No complaint was too small for Palmer to forge into ammunition. The Met wouldn't fit in among the Gateway's trendy plazas, he argued, since the building had no setback from the street. It lacked air conditioning, which Palmer experienced firsthand, since the agency's offices were located on the Met's 12th floor. Ironically, architect Robert Cerny -- a Gateway mastermind who received several plum commissions in the district -- also officed at the Met, "while plotting its destruction," noted Hansen.
"The HRA is not destroying the building; the Metropolitan Building has lived its economic life and cannot survive without a transfusion," Cerny explained in a 1959 letter to the Minneapolis Tribune.
While describing the building's exterior as "a monstrosity in the eyes of most observers," Palmer noted that Sheraton, IBM and other top-tier tenants would steer clear of the Gateway if their modern structures sat adjacent to something so old-fashioned. The CEOs of both businesses issued contrary statements shortly thereafter.
"Thirty years from now the buildings in the renewal area will be 30 years old, while this one would be 100 years old and showing it." Palmer wrote, a bitter irony given the brief lifespan of many of the Gateway's throwaway structures. (IBM was razed in 1985 after just 22 years, and the 27-year-old Sheraton went down in 1990.)
The beginning of the end
A last-ditch effort, involving the city buying the building as a City Hall annex, didn't gain a lot of traction from an indifferent City Council.
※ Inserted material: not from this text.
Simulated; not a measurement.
{"formula": "Mg5Rh6Si", "space_group": "Cmmm", "property": "relaxed structure and formation energy", "method": {"name": "r²SCAN", "program": "dft", "known_error": "On alloys and other crystals with few anions or none in our tests, it missed measured formation enthalpies by 0.05 eV per atom and volumes by 1.5% on average. Its competing phases and elements may have used any of our builds. Put on one zero, their energies agreed within 0.13 meV per atom in nine of ten, but about one magnetic run in fifty ended in another state."}, "notes": ["A learned potential took the relaxation's first steps, and DFT finished it. No distortion of lower symmetry was looked for, except any that an order of spins or orbitals brings, so the crystal may be unstable against one.", "The hull is built from a list of measured and predicted phases of these elements, in the same method. Most of those were relaxed by a learned potential and then loosely by DFT, which in a few left the potential's cell as it was.", "In our tests the cohesive energies of 22 transition metals missed by 0.4 eV per atom on average, and a compound carries its elements' errors in proportion.", "The states at the Fermi level are averaged over about 0.1 eV.", "A label such as Mg1 counts that element's sites, in the structure's order.", "The formation energy is relative to hcp Mg, fcc Rh and diamond Si.", "Our list of phases has no other structure of this formula, so none was compared."], "values": {"formation_energy_eV_per_atom": -0.632, "energy_above_hull_meV_per_atom": 0, "cohesive_energy_eV_per_atom": 4.45, "band_gap_eV": 0.0, "states_at_fermi_level_per_eV_per_atom": 0.35, "unenhanced_sommerfeld_coefficient_mJ_per_K2_per_mol_of_atoms": 0.82, "density_g_per_cm3": 7.47, "volume_Å3_per_atom": 14.21, "magnetic_order": "none", "dimensions_of_bonding": 3, "is_polar": false, "nearest_neighbours_Å": {"Rh–Si": 2.51, "Mg–Rh": 2.59}, "neighbours": {"Mg1": "8 Rh (4 at 2.59 and 4 at 2.71 Å), 4 Mg at 3.06 Å and 2 Si at 3.06 Å", "Mg2": "8 Rh (4 at 2.68, 2 at 2.72 and 2 at 2.76 Å) and 6 Mg (2 at 3.03 and 4 at 3.06 Å)", "Mg3": "8 Rh (4 at 2.62, 2 at 2.63 and 2 at 2.65 Å) and 4 Mg (2 at 2.96 and 2 at 3.06 Å)", "Rh1": "2 Si at 2.58 Å, 6 Mg (2 at 2.63, 2 at 2.71 and 2 at 2.72 Å) and 5 Rh (1 at 2.83 and 4 at 2.97 Å)", "Rh2": "1 Si at 2.51 Å, 7 Mg at 2.59 to 2.76 Å and 3 Rh (1 at 2.94 and 2 at 2.97 Å)", "Si": "8 Rh (4 at 2.51 and 4 at 2.58 Å) [cube]"}, "lowest_mixture_of_other_formulas": [{"formula": "Mg3Rh4Si", "space_group": "R-3m", "share_of_atoms": 0.667, "formation_energy_eV_per_atom": -0.703, "structure_is_by_analogy": true}, {"formula": "MgRh", "space_group": "Pm-3m", "share_of_atoms": 0.333, "formation_energy_eV_per_atom": -0.467, "structure_is_from": "the Materials Project"}], "energy_above_that_mixture_meV_per_atom": -8}, "structure": {"cell": {"a": 4.318, "b": 12.912, "c": 6.119}, "sites": [["Mg", "2a", 0, 0, 0], ["Mg", "4i", 0, 0.3323, 0], ["Mg", "4j", 0, 0.3283, 0.5], ["Rh", "4l", 0, 0.5, 0.2685], ["Rh", "8n", 0, 0.1579, 0.2598], ["Si", "2d", 0, 0, 0.5]], "relaxed_in": "r²SCAN", "before_relaxation": {"source": "a calculated one from the Alexandria database", "space_group": "Cmmm", "cell": {"a": 4.351, "b": 13.019, "c": 6.194}, "sites": [["Mg", "2a", 0, 0, 0], ["Mg", "4i", 0, 0.3324, 0], ["Mg", "4j", 0, 0.328, 0.5], ["Rh", "4l", 0, 0.5, 0.2689], ["Rh", "8n", 0, 0.1576, 0.2594], ["Si", "2d", 0, 0, 0.5]]}}, "notes_on_the_results": {"notes": ["The relaxed crystal is itself among the listed phases, one from Alexandria.", "No lower state came from starting with parallel spins."]}, "run_times": {"relaxation_and_ground_state": ["The learned potential PET-MAD, first guess at the structure, which DFT may not use (12 atoms): 12 s on 4 vCPUs (Intel Xeon).", "r²SCAN single point, 5 runs (12 atoms): from 6 s (192 k-points, light settings) to 31 s (540 k-points) on 4 vCPUs, summing to 88 s.", "r²SCAN relaxation, 2 runs (12 atoms): 26 s (216 k-points, 7 steps) and 35 s (540 k-points, 4 steps) on 4 vCPUs (Intel Xeon 6975P-C).", "r²SCAN single point with band energies (12 atoms, 270 k-points, bands at 238 k-points): 29 s on 4 vCPUs (Intel Xeon Platinum 8488C).", "Together these used 13 vCPU-minutes."]}}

The building's remaining tenants were evicted on Halloween 1961. Seven weeks later, on an overcast Tuesday morning, sledgehammers hit sandstone trim on the building's roof, although the literally rock-solid Met didn't go without putting up a fight. The last bit of debris was hauled away on Sept. 23, 1962, five expensive months behind schedule. "A victim of the peculiar American idea that motion is the same thing as progress," read Minneapolis Star columnist Don Morrison's eulogy.
The HRA's post-demolition plan didn't go any further than selling the land -- for $32,000, about $240,000 in 2011 dollars -- and it promptly became, yes, a parking lot. For nearly 20 years. "It's one of the most expensive parking lots in the history of Minneapolis," Hansen later observed to his granddaugher.
Parts of the building were salvaged. The intricate grillwork disappeared into homes and businesses. Many of the massive stone blocks were laid to rest in a Delano landfill. Some of that granite recently has been resurrected and repurposed into a sculpture-park project in south Minneapolis.
A relentlessly banal office building filled the parking lot in 1980, a dose of the suburban blahs plopped onto the streets of downtown Minneapolis. It may be standing on the site of the mighty Metropolitan, but it never replaced it. Nothing could.